I wanted so badly to like this more than I did. Callahan jumped back and forth in time, and I started to lose track as to who was married to who and which kids belonged to which couple. While I think these stories are important to tell, with the creative liberties taken, it's hard to tell what is fact and what is fiction.
AngelaM
Jun 20, 2025
7/10 stars
Written more as a gossip piece than factual information. Would have preferred a family tree or better layout of relatives - perhaps chronologically written?
Kirsty cowie
Jun 18, 2025
Gold
SherylStandifer
Jun 01, 2025
6/10 stars
This was a tabloid-style expose, with most of the parties dead and unable to defend themselves. Having said this, I have no doubt that there was a lot of bad-behavior by the Kennedy men. But the women likely knew what they were signing up for. Not that they were asking for it, by any means.
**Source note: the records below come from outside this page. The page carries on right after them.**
Relaxed structures: Cs2TiCl4Br2

In Cs2TiCl4Br2, every Cs atom was replaced by K or Rb. Each began in the structure of Cs2TiCl4Br2, and the atoms and the lattice relaxed within its symmetry.

Rb2TiCl4Br2 (Imm2), held on the lattice of Cs2TiCl4Br2, relaxed in PBEsol (Quantum ESPRESSO):
{"group": "Imm2", "cell": {"a": 7.315, "b": 10.415, "c": 7.28}, "sites": [["Br", "4c", 0.2412, 0, 0.7597], ["Cl", "4c", 0.2282, 0, 0.2314], ["Cl", "4d", 0, 0.2242, 0.0032], ["Rb", "4d", 0, 0.2501, 0.5013], ["Ti", "2a", 0, 0, 0.0089]]}

Relaxed structures: I-42m Cu2ZnGeS4(001) on Pca21 HfO2(100)

1 cell of Cu2ZnGeS4(001) on 1 of HfO2(100), with [100] along [010]; the film is strained by −4.3% and −4.7% in the plane and +5.6% along its normal. The learned potential PET-MAD placed the film on the substrate, for up to three pairs of terminations. DFT then relaxed up to 6 Å on each side of the interface, with the rest of the substrate held and the rest of the film rigid, and the same atoms of each slab alone.

The interface (10 Cu, 5 Ge, 14 Hf, 28 O, 20 S and 5 Zn atoms), relaxed in r2SCAN+rVV10:
82
Lattice="5.0147 0 0 0 5.0371 0 0 0 60.48" pbc="T T F"
O 0.015 3.817 7.535
O 2.463 1.127 7.721
Hf 1.203 2.534 8.47
Hf 3.792 4.989 8.651
O 2.72 3.434 9.338
O 0.083 1.286 9.587
O 0.11 3.794 10.125
O 2.738 0.844 10.464
Hf 3.818 2.518 11.06
Hf 1.179 5.009 11.385
O 2.18 3.27 11.957
O 4.831 1.26 12.377
O 4.823 3.772 12.684
O 2.146 0.694 13.172
Hf 1.165 2.522 13.69
Hf 3.849 0.003 14.031
O 2.869 3.213 14.549
O 0.203 1.261 15.087
O 0.203 3.779 15.246
O 2.869 0.694 15.783
Hf 3.849 2.522 16.301
Hf 1.165 0.003 16.642
O 2.146 3.213 17.161
O 4.812 1.261 17.698
O 4.812 3.779 17.857
O 2.146 0.694 18.394
Hf 1.165 2.522 18.913
Hf 3.849 0.003 19.254
O 2.869 3.213 19.772
O 0.199 1.257 20.268
O 0.178 3.786 20.554
O 2.848 0.737 20.987
Hf 3.83 2.502 21.56
Hf 1.198 0.009 21.874
O 2.202 3.311 22.419
O 4.908 1.278 22.829
O 4.854 3.808 23.322
O 2.336 0.902 23.588
Hf 1.201 2.473 24.213
Hf 3.845 0.045 24.538
O 2.541 3.624 25.137
O 0.158 1.236 25.399
Cu 1.319 4.601 26.404
S 2.635 1.08 27.381
S 4.779 3.485 27.395
Zn 1.26 2.345 28.737
Ge 3.781 4.87 28.82
S 0 1.068 30.199
S 2.523 3.632 30.183
Cu 3.76 2.352 31.572
Cu 1.263 4.86 31.584
S 2.481 1.117 32.965
S 0.038 3.575 32.964
Ge 1.253 2.34 34.37
Zn 3.761 4.858 34.368
S 0.029 1.113 35.775
S 2.478 3.568 35.776
Cu 3.767 2.346 37.162
Cu 1.258 4.866 37.161
S 2.545 1.056 38.549
S 4.988 3.635 38.549
Zn 1.253 2.339 39.952
Ge 3.761 4.859 39.954
S 4.986 1.049 41.36
S 2.536 3.632 41.359
Cu 3.765 2.348 42.745
Cu 1.259 4.864 42.747
S 2.481 1.117 44.133
S 0.038 3.575 44.133
Ge 1.253 2.34 45.539
Zn 3.761 4.858 45.537
S 0.029 1.113 46.944
S 2.478 3.568 46.945
Cu 1.259 4.867 48.319
Cu 3.77 2.349 48.352
S 2.524 1.052 49.711
S 0.001 3.637 49.711
Ge 3.767 4.859 51.108
Zn 1.26 2.341 51.168
S 4.78 1.208 52.544
S 2.761 3.47 52.545
Cu 1.255 4.848 52.893

The strained slab of I-42m Cu2ZnGeS4(001) alone (10 Cu, 5 Ge, 20 S and 5 Zn atoms), relaxed in r2SCAN+rVV10:
40
Lattice="5.0147 0 0 0 5.0371 0 0 0 40.32" pbc="T T F"
Cu 1.286 4.898 7.223
S 2.791 1.251 7.558
S 4.8 3.503 7.558
Zn 1.287 2.376 8.946
Ge 3.794 4.894 9.012
S 0.027 1.085 10.401
S 2.547 3.666 10.401
Cu 3.795 2.375 11.772
Cu 1.287 4.893 11.797
S 2.506 1.148 13.171
S 0.062 3.606 13.171
Ge 1.278 2.372 14.576
Zn 3.785 4.889 14.575
S 0.054 1.145 15.981
S 2.503 3.599 15.983
Cu 3.792 2.377 17.369
Cu 1.283 4.898 17.367
S 2.57 1.088 18.755
S 5.013 3.667 18.756
Zn 1.278 2.371 20.159
Ge 3.786 4.89 20.161
S 5.011 1.081 21.567
S 2.561 3.663 21.566
Cu 3.79 2.379 22.952
Cu 1.284 4.896 22.953
S 2.506 1.148 24.34
S 0.062 3.606 24.34
Ge 1.278 2.372 25.745
Zn 3.785 4.889 25.743
S 0.054 1.145 27.15
S 2.503 3.599 27.151
Cu 1.284 4.899 28.526
Cu 3.795 2.38 28.558
S 2.549 1.083 29.917
S 0.026 3.669 29.917
Ge 3.792 4.891 31.314
Zn 1.284 2.373 31.374
S 4.805 1.24 32.75
S 2.786 3.501 32.752
Cu 1.28 4.879 33.1

Relaxed structures: Fm-3m Ca(100) on P4/nmm ThOS(001)

1 cell of Ca(100) on 1 of ThOS(001), with [01-1] along [100]; the film is strained by +1.0% and +1.0% in the plane and −1.5% along its normal. The learned potential PET-MAD placed the film on the substrate, for up to three pairs of terminations. DFT then relaxed up to 6 Å on each side of the interface, with the rest of the substrate held and the rest of the film rigid, and the same atoms of each slab alone.

The interface (Ca5O8S8Th8), relaxed in r2SCAN+rVV10:
29
Lattice="3.9669 0 0 0 3.9669 0 0 0 51.84" pbc="T T F"
S 1.977 0.003 6.738
Th 3.966 1.981 7.867
O 0.002 0 9.197
O 1.986 1.984 9.198
Th 1.984 0.002 10.539
S 0 1.983 11.625
S 1.983 0 13.502
Th 0 1.983 14.589
O 0 0 15.94
O 1.983 1.983 15.94
Th 1.983 0 17.291
S 0 1.983 18.378
S 1.983 0 20.255
Th 0 1.983 21.342
O 0 0 22.693
O 1.983 1.983 22.693
Th 1.983 0 24.044
S 0 1.983 25.131
S 1.983 0 27.008
Th 0 1.983 27.981
O 0 0 29.448
O 1.984 1.982 29.465
Th 1.984 3.966 30.679
S 0 1.982 32.065
Ca 1.982 1.981 34.225
Ca 3.966 3.963 37.056
Ca 1.982 1.98 39.833
Ca 3.963 3.959 42.549
Ca 1.982 1.97 45.19

The strained slab of Fm-3m Ca(100) alone (Ca5), relaxed in r2SCAN+rVV10:
5
Lattice="3.9669 0 0 0 3.9669 0 0 0 24" pbc="T T F"
Ca 1.982 1.974 6.648
Ca 3.964 3.961 9.29
Ca 1.984 1.982 11.995
Ca 3.965 3.961 14.711
Ca 1.984 1.972 17.352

But that they certainly didn’t use their heads and walk away. I feel most sorry for Rosemary. Her mother, Rose, took such a hands-off approach to letting her husband call the shots. May they both burn in you know where, along with Jack, Bobby, Teddy, Bobby Jr., Michael Skakel, and William Smith.i
Dfaiello
Mar 26, 2025
8/10 stars
I do remember when a lot of the incidents in the book did actually happen. What I didn’t know (or remember) is what the Kennedy men, past & present, are really like—arrogant elitist misogynists. I did like reading this book.